BP. Bhopal, Chernobyl

Gulf hemorhage, bringing other catastrophes to mind, raises questions about nuclear liability limits

2 min read

Writing in a recent issue of the Philadelphia Inquirer, Madhusree Mukerjee wonders why, at a time President Obama is demanding that BP fully compensate Americans for the Gulf disaster, his administration is simultaneously "leaning on the Indian government to render its citizens unable to claim damages from U.S. power-plant suppliers in the event of a nuclear accident." Pursuant to the controversial nuclear commerce deal that the Bush administration negotiated with India, the United States would like India to adopt nuclear liability limits analogous to those in the U.S. Price Anderson Act, which caps corporate liability for a U.S. nuclear accident at $11 billion. A proposed Indian law would limit corporate liability in that country to $110 million.

Yet the Chernobyl accident, notes Mukerjee, a former staff editor at Scientific American and Physics Today magazines, caused an estimated $250 billion in damages. Closer to home, the Indian government estimated the cost of the horrendous Bhopal chemical leak at $3.3 billion, yet the most it was able to recover from Union Carbine was $470 million. The December 1984 leak at the pesticide factory killed 15,000 people and maimed another 100,000.

Mukerjee is not the only person connecting nuclear liability exposure with the Gulf situation, which of course is a vivid reminder that industrial accidents worse than anything imagined somehow keep happening. Peter Bradford, a former commissioner of the U.S. Nuclear Regulatory Commission, points out that the $54.5 billion in loan guarantees that the U.S. government is offering for new nuclear power plant projects amounts to an exposure of $500 for every American family. Bradford complains that although nuclear investors will be required to pay the U.S. Treasury a fee to compensate for the financial risk U.S. citizens are assuming, fees will be negotiated in secret and remain secret.
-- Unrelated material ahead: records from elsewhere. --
Mn4Ni4P7 (I4/mmm)

The starting structure is that of Co4Ti4Si7 (I4/mmm), with Co replaced by Ni, Si replaced by P, and Ti replaced by Mn.

VASP relaxed the atoms and the lattice in PBE, with PBE PAW potentials (P, Mn_pv, Ni_pv), a 520 eV cutoff, Gaussian smearing of 0.1 eV and 6×6×6 k-points along the computed cell's own vectors. The spins are collinear and spin–orbit coupling is left out, so no moment has an orbital part. An atom's moment is the part within a sphere round it, so the atoms' moments needn't add up to the cell's. In a test, such moments on V to Ni lay typically 0.2 to 0.4 μB from measured ordered moments. In a test, a search of spin orders like the one below ended with antiparallel spins for three in four known antiferromagnets, and with parallel ones for seven in eight ferromagnets.

Computing times, on virtual CPUs of a shared Intel Xeon server
Method | k-points | Work | Runs | Total CPU time
PBE (VASP) | 6×6×6 | 1 cell of 30 atoms, relaxed | 5 | 12 h
A total includes any relaxation, mostly from another method's geometry, and further runs for band edges, spin states, other properties or references, whose cells and meshes can differ.

A machine-learned potential finds that the relaxed structure, once disturbed, distorts and gains about 91 meV per atom or more. The PBE formation energy is against the pure elements, each relaxed by the same method, and has no fitted corrections. In a test on known compounds, such values lay typically 0.05 eV per atom from measured enthalpies, and over 0.18 in one case of ten. It doesn't show whether the crystal is stable against other compounds.

Net spin moment of the 30-atom cell: PBE gives 17.37 μB
Formation energy: PBE gives −0.219 eV/atom
Volume: PBE gives 12.17 Å³ per atom

In PBE the state given has parallel spins, and no gap or one of under 0.1 eV. Its spins started with sizes of 4 μB on Mn and 1.5 μB on Ni. The crystal was first relaxed from a start with parallel spins, and two other patterns of signs were then tried at that geometry. The first state is the one given. The nearest other had antiparallel spins that don't cancel, with a net moment of 12.79 μB for this cell, and lay 6 meV per atom of Mn above it. So small a difference leaves the true order open. The relaxation kept the symmetry of the atoms and their starting spins. Any distortions of under 0.02 Å were then averaged out.

The crystal is tetragonal (I4/mmm). Its 30-atom cell in fractional coordinates:
a, b, c = 4.899, 8.975, 8.975 Å; α, β, γ = 94.27°, 105.84°, 74.16°
P 0.6907 0 0.3815
P 0.3093 0 0.6185
P 0.6907 0.6185 0
P 0.3093 0.3815 0
P 0.736 0.264 0.736
P 0.264 0.736 0.264
P 0 0.264 0.264
P 0 0.736 0.736
P 0.0952 0.4048 0.5952
P 0.9048 0.5952 0.4048
P 0.5 0.4048 0.4048
P 0.5 0.5952 0.5952
P 0.2515 0 0
P 0.7485 0 0
Mn 0.8836 0 0.7672
Mn 0.1164 0 0.2328
Mn 0.8836 0.2328 0
Mn 0.1164 0.7672 0
Mn 0.3337 0.1663 0.8337
Mn 0.6663 0.8337 0.1663
Mn 0.5 0.1663 0.1663
Mn 0.5 0.8337 0.8337
Ni 0.1001 0.5 0.2002
Ni 0.3999 0.5 0.7998
Ni 0.1001 0.7998 0.5
Ni 0.3999 0.2002 0.5
Ni 0.6001 0.7998 0.5
Ni 0.8999 0.2002 0.5
Ni 0.6001 0.5 0.2002
Ni 0.8999 0.5 0.7998

Spin moments in μB, in the same order of atoms:
PBE: −0.02 −0.02 −0.02 −0.02 −0.04 −0.04 −0.04 −0.04 0.00 0.00 0.00 0.00 −0.12 −0.12 2.19 2.19 2.19 2.19 2.32 2.32 2.32 2.32 −0.02 −0.02 −0.02 −0.02 −0.02 −0.02 −0.02 −0.02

My own position? Though I'm on-record with my belief that nuclear energy will have to be part of the long-term answer to global warming and energy security, I'm also on-record as being opposed to liability caps like Price Anderson. If nuclear energy is as safe as its proponents claim, the industry should be able to get along without those limits. If nuclear construction cannot proceed without them, so be it.